Garvey asked county staff to provide a breakdown of the cost, including specific information about construction and design.

As Arlington will be in charge of future Super Stop construction — the Walter Reed prototype was done in conjunction with Metro — Garvey also asked the county provide details on all contractors selected for the project, including whether they are subsidiaries or otherwise related to larger companies.

Her request harkens back to a potential conflict of interest charge she lobbed at fellow board member Chris Zimmerman in December.

County Manager Barbara Donnellan lauded the Super Stop as "really a great thing."

The county has $20 million identified in its 10-year Capital Improvement Plan for the construction of the remaining 23 stops, Transportation Director Dennis Leach said.
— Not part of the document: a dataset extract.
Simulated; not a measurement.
{"formula": "C6H7BrO4", "space_group": "P-1", "property": "refractive index and optical absorption", "method": {"name": "r²SCAN+rVV10 by independent particles, moved to HSE06's gap, without excitons, local fields, phonons or spin–orbit coupling", "program": "dft", "known_error": "In our tests on three crystals of molecules or rare-gas atoms the refractive index was 6 to 9% too high, partly because their relaxed cells are denser than the measured ones."}, "notes": ["The onsets rest on HSE06's gap, which is too narrow in such crystals, and leave out excitons, which lower a real edge and so take back much of that error, or reverse it. In our two tests, that gap lay 0.3 and 0.4 eV above the measured edge of absorption.", "Coordinates of k are in the reciprocal axes of the conventional cell.", "The remaining notes are on the crystal's structure and ground state.", "In a crystal of molecules, the gap in r²SCAN+rVV10 was typically 35 to 45% narrower than by G₀W₀ in our tests."], "values": {"refractive_index_at_long_wavelengths": 1.64, "electronic_permittivity": 2.7, "refractive_index_at_589_nm": 1.66, "refractive_index_at_589_nm_by_polarisation": {"at 37° from c": 1.62, "at 20° from a": 1.68, "at 49° from b": 1.69}, "birefringence_at_long_wavelengths": 0.068, "birefringence_at_589_nm": 0.071, "abbe_number": 52, "onset_of_direct_absorption_at_1_per_μm_eV": 5.84, "onset_above_band_gap_eV": 0.15, "onset_of_direct_absorption_at_10_per_μm_eV": 6.04, "direct_absorption_at_589_nm_per_μm": 0, "efficiency_of_an_ideal_solar_cell_0.5_μm_thick_by_direct_absorption_percent": 0.0}, "structure": {"cell": {"a": 5.929, "b": 6.199, "c": 11.453, "alpha": 81.48, "beta": 88.43, "gamma": 62.07}, "sites": [["C", "2i", 0.1092, 0.4292, 0.2226], ["C", "2i", 0.142, 0.3112, 0.6803], ["C", "2i", 0.1487, 0.3464, 0.8126], ["C", "2i", 0.1455, 0.1489, 0.9057], ["C", "2i", 0.1576, 0.0742, 0.6546], ["C", "2i", 0.3061, 0.3952, 0.602], ["H", "2i", -0.0076, 0.108, 0.8844], ["H", "2i", 0.0101, 0.0398, 0.699], ["H", "2i", 0.1132, 0.2126, 0.9913], ["H", "2i", 0.1328, 0.0843, 0.5598], ["H", "2i", 0.3276, 0.9807, 0.9107], ["H", "2i", 0.3448, 0.922, 0.6851], ["H", "2i", 0.3778, 0.7154, 0.4716], ["O", "2i", 0.123, 0.4814, 0.3324], ["O", "2i", 0.2292, 0.6134, 0.562], ["O", "2i", 0.2631, 0.2605, 0.1781], ["O", "2i", 0.4725, 0.7849, 0.4165], ["Br", "2i", 0.3995, 0.443, 0.8593]], "relaxed_in": "r²SCAN+rVV10", "starting_structure": "a measured one from the Crystallography Open Database"}, "ground_state": {"method": "r²SCAN+rVV10", "program": "dft", "energy_above_hull_meV_per_atom": 231, "magnetic_order": "none"}, "notes_on_the_results": {"notes": ["Every transition is moved up by 1.13 eV, which makes the least direct gap 5.75 eV, as in HSE06. The band gap in HSE06 is 5.69 eV, and without phonons nothing is absorbed between the two.", "The transition across r²SCAN+rVV10's least direct gap, at the zone-boundary point k = (0, 0.5, 0), is forbidden or nearly so: its Kane energy 2|p|²/m is under 0.01 eV. The first transition at that point whose mean Kane energy is 1 eV or more lies 1.74 eV higher.", "Some polarisation reaches 1 per μm at 5.82 eV, and at 6.01 eV all of them do, a spread of 0.19 eV. The first polarisation lies at 16° from a and the last at 48° from b, 86° apart.", "Up to 13 eV, the mean ε₂, smoothed by 0.1 eV, has 7 peaks, of which the lowest in energy and the most prominent are 0.43 at 6.1 eV, 2.6 at 8.2 eV, 2.9 at 9.6 eV and 2.9 at 10.8 eV.", "The remaining notes are on the crystal's structure and ground state.", "Its volume ends 6% smaller than in the measured structure from which it began. The calculation leaves out thermal and zero-point expansion."]}, "run_times": {"this_property": ["HSE06 single point with band energies (36 atoms, 18 k-points, bands at 7 k-points): 17 s on 16 vCPUs (AMD EPYC).", "r²SCAN+rVV10 single point with independent-particle optics (36 atoms, 60 k-points, 151 bands, k·p interpolation between the k-points): 28 s on 16 vCPUs (AMD EPYC).", "r²SCAN+rVV10 single point with independent-particle optics (36 atoms, 60 k-points, 1 k-point for the optics, 60 empty bands): 20 s on 16 vCPUs (AMD EPYC).", "Together these used 17 vCPU-minutes."]}}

That includes local, state and federal dollars.

"Our goal is if at all possible to do it for less," Leach said.

For the initial $1 million stop, state and federal dollars accounted for about $800,000, Leach said.

All of the initial stops Arlington has targeted for the Super Stop upgrade handle more than 600 passengers daily, he said.

"These are treated more as high-capacity bus or rail-type stops," Leach said.

Zimmerman said "soft costs" were often front-loaded on prototypes and that the lessons learned from the initial construction should cut back on the price tag for future stops.

Zimmerman traced the history of the project to 2002, when local officials were first presented with a potential funding crisis for transportation and transit. The idea of a Super Stop was developed through a process to determine what could be done for a relatively small amount of money.

Construction, in part, was held up by the Virginia Department of Transportation, he said. VDOT controlled Columbia Pike through September 2010, he said, and the state forced the county to get permission to hang banners on lightposts along the Pike. VDOT, too, wanted the county to complete an environmental assessment for the bus stop upgrade, something the state Transportation Department wanted to bypass for its own HOT Lanes project.

Zimmerman called the Super Stop "extremely attractive."

"That is not a small thing," he said. "Making people confident and comfortable using transit is involves making them feel like it's somewhere they'd want to be, even in the dark."

The next Super Stop is planned in front of the nearby Penrose Square development.